A 2002 book, “The Emerging Democratic Majority,” posited, as the title suggests, an “enduring Democratic majority” in the wake of “permanent changes” to America’s demography. Co-authored by John B. Judis and Ruy Teixeira, the book’s central idea – the heart of the Emerging Democratic Majority (“EDM”) theory – was that the Democrat Party had amassed such a solid coalition of voters over the decades that the party could endure occasional bad election cycles and still retain control of the levers of government over the long haul. Recently revisiting his book, Judis noted it is, well, wrong. How times change.
Sadly for EDM – and every other Democrat-ideology theory forced into sustained contact with reality – the theory was flawed. It turns out – to paraphrase Mark Twain – news of the Republican Party’s death was greatly exaggerated. What hasn’t been exaggerated is the magnitude of just how far the authors’ theory missed the mark. The theory wasn’t just wrong: It was exactly wrong – a feat extremely difficult even for Democrats to pull off. As Noah Rothman notes at Hot Air, the fatal flaw in EDM is, “Voters expected results from the party in which they had vested new authority.” After the better part of a decade getting none – or should we say the wrong results – voters learned to vote with their feet, walking out on Democrats at the polls.
The results of that reality check have been telling. Americans do not believe Democrats can provide economic security, let alone national security. The Democrat Party has become the party of racial, social and economic division, promoting class warfare as a primary means to gain political power, at the expense of all. It has accelerated national spending to a point of unfathomable debt, reincarnated the permanent welfare state, and turned public education into a 12-year babysitting service in which children simply bide time until they are turned out onto the streets of reality, lacking critical skills to become productive members of society.
In broad brushstrokes, in the wake of the contentious Barack Obama Era, Democrats have lost both the House and the Senate, lost control of 69 of 99 state-level legislative chambers, and lost countless officeholder seats. In short, the Democrat Party is in its worst position in 90 years.
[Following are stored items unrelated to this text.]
compound & space group & method & result \\
\hline
Y6PtSe2S3 & C2/m & DFT-r2SCAN & colour CIELAB (L*) 71; colour CIELAB (a*) 2; colour CIELAB (b*) 32; colour CIELAB (C*) 32 \\
Zn5Pt3Sr2 & #72 & DFT-r2SCAN & permittivity at 633 nm (ε1) -9.1; permittivity at 633 nm (ε2) 16 \\
GaAu3Sr & #107 & DFT-r2SCAN & computed band gap 0.00 eV \\
Y3Mg2Pt3 & P63/mcm & DFT-r2SCAN & field gradient Vzz (Y) 4.63 ×10²¹ V/m²; field gradient's asymmetry (Y) 0.58; field gradient Vzz (Mg) -0.14 ×10²¹ V/m²; field gradient's asymmetry (Mg) 0.00; quadrupole coupling size (Mg) 0.664 MHz; highest NQR line (Mg) 0.199 MHz \\
LaO2H2F & #11 & DFT-r2SCAN & formation energy -2.63 eV per atom \\
Zn2PdY2 & #12 & DFT-r2SCAN & interband ε2 (3 eV) 6.4; interband ε2 (5 eV) 4.5 \\
AlN3H9Cl3 & #2 & r²SCAN+rVV10 & distance to the next valence band 0.16 eV \\
TiYO3F & #12 & DFT-r2SCAN & nearest neighbours (Ti–O) 1.83 Å; nearest neighbours (Y–O) 2.17 Å; nearest neighbours (Y–F) 2.26 Å \\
DFT results

vdW-DF-cx run on Mg2Si [Fm-3m] finished: elastic constant C33 = 117 GPa, elastic constant C44 = 45.6 GPa, elastic constant C66 = 45.6 GPa; vs measured: C44 46.4 GPa (sound velocities)
r2SCAN0 run on rock-salt magnesium monosulfide [No. 225] finished: highest phonon at Γ with LO-TO splitting = 417 cm⁻¹, LO phonon at Γ = 417 cm⁻¹; vs measured: zone-centre LO phonon 430 cm⁻¹ (NaCl type)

{"formula": "tetragonal YZnIn5", "sg": "P4/mmm", "xc": "HSE06", "formation energy [eV atom⁻¹]": -0.2}
{"formula": "monoclinic InSbS3", "sg": "C2/m", "xc": "r2SCAN+rVV10", "orientationally averaged effective hole mass (harmonic average) [m₀]": 0.776}
{"formula": "Ca4Mn4Sn3Ge", "sg": "I4mm", "xc": "MACE-MPA-0 (machine-learned potential)", "remark": "not the ground state", "B0 [GPa]": 40}
{"formula": "tetragonal NbMo2", "sg": "P4/mmm", "xc": "rMS-RPBEl", "remark": "doubtful", "density of electronic states g(E) within roughly 0.2 eV on either side of the Fermi level [states/eV per atom]": 0.492}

DFT results

Within ωB97M-V//r²SCAN+rVV10, HfCl₄ adsorbed on hydroxylated α-cristobalite SiO₂(101) with 4.9 single Si–OH groups per nm² (molecularly adsorbed at 0.61 per nm²) (remark: the same calculation in r2SCAN+rVV10 missed its lab check) is found to have an E_ads (negative for stable adsorption) of -1.26 eV. GaAs (F-43m) with Cd on 3.7% of the Ga sites (8.1×10²⁰ cm⁻³) (periodic array of neutral dopants, at the undoped r2SCAN lattice, no spin-orbit coupling) was studied in DFT-r2SCAN (remark: not checked against measurements), where its carrier group velocity at the Fermi surface divided by that of the pristine host band, corrected for the array's zone folding equals 0.97, its unfolded spectral weight at the Fermi level equals 84 %, its relative Cd weight in the band's Fermi-surface states equals 5.2 % and its projection of the pristine host band onto the atom the dopant replaces, at the Fermi surface equals 1.0 %. Within scalar-relativistic Hartree-Fock, the zinc–niobium neutral-atom pair in isolation (lowest-energy electronic solution found, vs. two non-interacting atoms) (remark: not checked against measurements) is found to have a V(r = 1.3 Å) of 39.38 eV, a V(r = 1.4 Å) of 27.18 eV, a V(r = 1.5 Å) of 19.09 eV, a V(r = 1.6 Å) of 13.41 eV, a V(r = 1.8 Å) of 6.651 eV and a V(r = 2 Å) of 3.350 eV. the gas-phase reaction InMe2(NH2) → InMe2 + NH2 was studied in PBE0-D3(BJ), where its In-N bond distance to the departing ligand in the reactant complex equals 2.024 Å, its overall Wiberg-Mayer bond order between the leaving ligand and the rest of the complex equals 0.97, its relaxed bond stiffness (inverse compliance) of the bond being cleaved equals 280 N/m, its q_Bader(leaving ligand) in the reactant equals -0.59 e and its bond snapping energy (electronic, unrelaxed fragments) equals 333 kJ mol⁻¹. Within RPBE//r²SCAN+rVV10, the etch step Cl2(g) → Cl (on the site's neighbour Si) + Cl (on the site's own Si), with the surface's Si-Si (the named bond) parted (the first reaction of Cl2 near the Si-Si dimer bond of (*O)(*Si)(*SiCl)SiCl; O inserted in one of its back bonds) on (2×1)-reconstructed Si(100) surface with each dimer atom capped by a single Cl (periodic slab with a lateral area of 1.18 nm²) (remark: not checked against measurements) is found to have an adsorption energy E_ads before reaction (negative = exothermic) of 0.12 eV and an energy of reaction (infinitely separated reactants to product) of -0.78 eV. Within RPBE//rev-vdW-DF2, CH₂CO on Ir(211) (remark: the same calculation in rev-vdW-DF2 missed its lab check) is found to have an adsorption energy (negative values indicate binding) of -1.55 eV and a reaction energy to form it from the gases CH₄, H₂O and H₂ of 2.40 eV. O_i defect in amorphous In-Zn oxide, cation ratio In:Zn = 1:1 (at a site where it rests at charge 0 as a peroxide ion, with O bonded to Zn at 1.97 Å, In at 2.33 Å, In at 2.40 Å, and O bonded to In at 2.17 Å, Zn at 2.35 Å, In at 2.38 Å) was studied in DD-PBE0 (remark: a learned potential made the glass; not checked against measurements, and a related check on crystals missed; one site in one model), where its E_CBM - E(0/2-) equals 0.75 eV and its E(0/2-) - E_VBM equals 1.86 eV. the elementary step W(CH₃)₃(CH)* + * → W(CH₃)₃* + CH* on W(110) was studied in RPBE//rev-vdW-DF2, where its barrier height from the adsorbed reactant to the transition state equals 0.70 eV.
- Cs₂SnPbI₆ in Pmn2₁: PET-OMat-S (machine-learned potential) volume 47.9 Å³/atom
- PtNiSi₂ in P4mm: PBE volume 13.4 Å³/atom
- Co₂PdPt₃Ni₂ in Amm2: PET-OMat-S (machine-learned potential) volume 13.3 Å³/atom
- Hf₄ZrSc₃Si₄Ge₄ in Cm: PBEsol volume 17.6 Å³/atom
Simulation summary

Formula & Symmetry & Case & experimental value & Method & Result \\
\hline
CdHgZn2Te4 & Cm & - & - & DFT-HSE06 & lattice constant a 14.87 Å; lattice constant b 4.482 Å; lattice constant c 7.798 Å; density 6.186 g/cm³; mean distance to the nearest neighbour 2.706 Å; β of the conventional cell 99.79 ° \\
palladium diselenide (PdSe$_2$) & Pa$\bar{3}$, no. 205 & at p = 16 GPa & PdSe2 (distorted pyrite-type orthorhombic, Pbca) at ambient pressure: density 6.77 g/cm³ & DFT-PBEsol & lattice constant a 5.908 Å; density 8.514 g/cm³; mean distance to the nearest neighbour 2.453 Å; shortest distance from Pd to its first shell of neighbours 2.453 Å; longest distance from Pd to its first shell of neighbours 2.453 Å; change in volume -11.50 % \\
beryllium sulphide (BeS) & P$\bar{3}$m1, no. 164 & (0001) in-plane biaxial strain of -3% & unstrained BeS (cubic, F-43m): density 2.36 g/cm³ (298 K) & HSE06+D3 & lattice constant a 3.340 Å; lattice constant c 6.185 Å; density 2.283 g/cm³; mean distance to the nearest neighbour 2.033 Å; shortest distance from Be to its first shell of neighbours 2.033 Å; longest distance from Be to its first shell of neighbours 2.187 Å \\
tetragonal strontium hafnate & I4/mcm, no. 140 & (001) in-plane biaxial strain of +1% & unstrained SrHfO3 (perovskite): density 7.74 g/cm³ (from unit-cell volume) & DFT-r2SCAN & lattice constant a 5.800 Å; lattice constant c 8.254 Å; density 7.513 g/cm³; mean distance to the nearest neighbour 2.189 Å; shortest distance from Hf to its first shell of neighbours 2.063 Å; longest distance from Hf to its first shell of neighbours 2.093 Å \\
RhCu$_2$Ga & P4/mmm, no. 123 & +2% strain applied along the [110] axis & - & DFT-r2SCAN & lattice constant a 3.630 Å; lattice constant c 3.873 Å; density 9.754 g/cm³; mean distance to the nearest neighbour 2.539 Å; shortest distance from Cu to its first shell of neighbours 2.539 Å; longest distance from Cu to its first shell of neighbours 2.654 Å \\
zincblende cadmium selenide & F$\bar{4}$3m, no. 216 & -2.4% strain applied along the [111] axis & unstrained CdSe (zinc blende, F-43m): density 5.66 g/cm³; unstrained CdSe (zincblende, F-43m): a = 6.052 Å (300 K) & DFT-r2SCAN & lattice constant a 6.121 Å; density 5.548 g/cm³; mean distance to the nearest neighbour 2.643 Å; shortest distance from Se to its first shell of neighbours 2.643 Å; longest distance from Se to its first shell of neighbours 2.653 Å; mean transverse strain 0.754 % \\
Al$_3$P$_2$As & Imm2, no. 44 & - & - & DFT-r2SCAN & lattice constant a 3.918 Å; lattice constant b 11.75 Å; lattice constant c 5.536 Å; density 2.838 g/cm³; mean distance to the nearest neighbour 2.382 Å \\
K$_2$MgZrS$_4$ & P2/m, no. 10 & - & - & DFT-HSE06 & lattice constant a 6.641 Å; lattice constant b 3.831 Å; lattice constant c 7.593 Å; density 2.896 g/cm³; mean distance to the nearest neighbour 2.717 Å; β of the conventional cell 107.1 ° \\
Cd2Hg4STe5 & P3m1 & - & - & DFT-r2SCAN & lattice constant a 4.574 Å; lattice constant c 22.36 Å; density 6.957 g/cm³; mean distance to the nearest neighbour 2.768 Å \\
NiPtAg$_2$O$_4$ & P2/m, no. 10 & -3% strain applied along the [010] axis & - & DFT-HSE06 & lattice constant a 6.180 Å; lattice constant b 2.843 Å; lattice constant c 6.411 Å; density 8.772 g/cm³; mean distance to the nearest neighbour 1.984 Å; shortest distance from Ni to its first shell of neighbours 1.870 Å \\
MoRu$_2$Si & P4/mmm, no. 123 & - & - & DFT-r2SCAN & lattice constant a 2.861 Å; lattice constant c 6.554 Å; density 10.09 g/cm³; mean distance to the nearest neighbour 2.544 Å; mean distance from Ru to its 13 nearest neighbours 2.706 Å \\
AgSn2As3 & Cc & - & - & DFT-PBEsol & lattice constant a 7.343 Å; lattice constant b 12.81 Å; lattice constant c 7.377 Å; density 5.775 g/cm³; mean distance to the nearest neighbour 2.555 Å; β of the conventional cell 109.1 ° \\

RbBePaSe4 (space group P21/m) by r2SCAN+rVV10 -> calculated direct band gap with SOC 0.58 eV
Sr6Sb2AsP (space group P21/c) by r²SCAN -> Eg (r2SCAN, no SOC) 1.40 eV
Na2TlNpS4 (space group P2/m), Np-237 Moessbauer spectrometry by r²SCAN -> isomeric shift of Np referred to NpAl2 -11 mm/s
Ca2MgSnCl8 (space group P2/m) by r2SCAN+rVV10 -> energy separation ΔE to the next valence band 1.40 eV
Pt4Ga3Al (space group R3) by r²SCAN -> heat of formation -0.78 eV per atom
C16H22CuN4O10 (space group P-1) by r2SCAN+rVV10 shifted to the HSE06 gap -> refractive index at 589 nm for light polarized at 40° to a 1.51, n (λ = 589 nm, E at 8° to c) 1.76, refractive index at 589 nm in a direction 17° from the b axis 1.89
CaCdSnO4 (space group Imma) by r²SCAN -> average electron effective mass 0.34 m_e
SrZn3Al (space group I4mm) by r²SCAN -> stiffness matrix element C11 105 GPa, stiffness matrix element C12 15.4 GPa, stiffness matrix element C13 44.9 GPa, stiffness matrix element C33 81.3 GPa, stiffness matrix element C44 29.1 GPa, stiffness matrix element C66 23.7 GPa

Simulation summary

HSE predicts that CdCN2 in I-42d has a theoretical band gap E_g of 3.81 eV. GW (G0W0@HSE06) predicts that hexagonal BP in P-6m2 (-3% uniaxial deformation along [1-100]) has a theoretical smallest direct gap of 1.353 eV. Experimentally, BP (F-43m) has a smallest direct gap of 4.25 eV (film, photo- and electroreflectance). r²SCAN gives AgSc4Zr in P4/mmm a phonon-limited basal-plane resistivity at 300 K of 77.06 μΩ·cm, a phonon contribution to the c-axis resistivity at 300 K of 160.7 μΩ·cm, an electron-phonon coupling constant λ of 0.700 and a mean free path of electrons at 300 K of 2.038 nm. PBEsol+DMFT predicts that monoclinic FeC2N2S2 in C2/m (+1.5% uniaxial deformation along [100]) (remark: not the ground state) has a theoretical band gap E_g of 2.04 eV. Experimentally, unstrained FeC2N2S2 (C2/m) has a band gap of 3.2 eV (powder, diffuse reflectance). PET-OMat-S (machine-learned potential) gives tetragonal Cu2CdTiS4 in I-42m (-0.5% uniaxial deformation along [100]) an atomic volume of 20.5 Å³ per atom. PET-OMat-S (machine-learned potential) gives cubic TaVMoRh in F-43m a bulk modulus B of 215 GPa. PET-OMAD-S+D3(BJ) (machine-learned potential) predicts that InGa2P2As in P1 has an arithmetic mean of the Voigt and Reuss shear moduli of 35.93 GPa, an isotropic Young's modulus in the Voigt–Reuss–Hill (VRH) scheme of 92.80 GPa, a highest zone-center phonon frequency of the computed cell of 367.8 cm-1, a ΔE_mix vs. C222 Ga3P2As and C222 In3P2As of 11.14 meV atom⁻¹, a VRH Poisson's ratio of 0.291 and a Vickers hardness (empirical model) of 5.425 GPa. MS-PBEl predicts that hexagonal Zr2N2Te in P63/mmc ((0001) in-plane biaxial strain of -1%) has a theoretical band gap E_g of 0.00 eV. HSE predicts that orthorhombic ZnCd4SSe4 in Imm2 has a minimum optical phonon frequency ω_min at the Γ point (imaginary modes negative) of 37.09 cm-1. GGA-PBEsol predicts that tetragonal NbVPt3Zn in I4/mmm has a D(E) averaged from about 0.4 eV below to about 0.4 eV above E_F of 0.590 states/eV per atom, an arithmetic mean of the Voigt and Reuss shear moduli of 113.2 GPa, an isotropic Young's modulus in the Voigt–Reuss–Hill (VRH) scheme of 292.8 GPa, a highest zone-center phonon frequency of the computed cell of 267.0 cm-1, a ΔE_mix vs. P4/mmm V2Pt3Zn and P4/mmm Nb2Pt3Zn of 6.973 meV atom⁻¹ and a VRH Poisson's ratio of 0.293. PET-OMAD-S (machine-learned potential) predicts that Y2CuGa3 in Cm has a ΔE_f of -0.66 eV atom⁻¹. MACE-MPA-0 (machine-learned potential) gives CaAuZn2Pb in I4mm an atomic volume of 23.1 Å³ per atom. PET-OMAD-S (machine-learned potential) gives rhombohedral GaAlSe3 in R3c an elastic stiffness c44 of 21.38 GPa, a VRH Poisson's ratio of 0.328, a polycrystalline P-wave velocity of 4.651 km s⁻¹, a transverse acoustic velocity v_T in polycrystalline form of 2.355 km s⁻¹ and an elastic Debye temperature θ_D of 285.7 K. HISS gives rhombohedral Eu2GaAl in R3m a D(E) averaged from about 0.2 eV below to about 0.2 eV above E_F of 0.359 states/eV per atom, a spin polarization near E_F of -14.80 % and a maximum local spin moment of 7.152 μ_B. LDA gives vacancy-ordered double perovskite Cs2RuBr6 a total magnetic moment per atom of 0.22 μB/atom. HSE predicts that tetragonal AlGe2Sb in I-42d ((001) biaxial strain, ε_∥ = +1.6%, ε_⊥ = 0) has a theoretical smallest direct gap of 0.629 eV, a strain energy of 5.596 meV atom⁻¹ and a half-trace of the in-plane stress tensor (compression negative) of 2.044 GPa.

Americans no longer believe Democrats can deliver on any of their Pollyanna visions of the future.
Lest Republicans succumb to the same ruinous party-in-majority arrogance that (at least for the time being) wiped out the Democrats, we should warn that there’s a lesson here for every politician. The lesson is this: Ignoring or mistaking the will of the people can be hazardous to one’s political health.
Surveying the Democrat debris in the wake of the 2014 midterm Republican wave, the Chosen One commented, “To everyone that voted, I want you to know that I heard you.” The problem is that in his arrogance he didn’t hear. Immediately following his seemingly conciliatory statement, he punchlined, “To two-thirds of voters that chose not to participate in the process yesterday, I hear you, too.” Sure, Barry: It wasn’t popular will, it was just all those eeevil Republicans holding “the people” back from the polls. Any wonder why Democrats went 0-for-2 in Obama’s midterm cycles?
Summarizing the myriad lessons-learned littering the landscape of Democrats’ political destruction, we offer the same advice to Democrats as we do to Republicans: Take time to do the hard thinking to connect the dots between our nation’s core founding principles and today’s voters. The notion that a party can have an enduring majority without understanding the fundamental principles upon which America was founded is mistaken. The same is true for a party that ignores or misunderstands the will of America’s voters. Listen to the Founders. Then listen to the voters. That’s how to create an “enduring majority.” Anything else is just another political theory on the ash heap of history.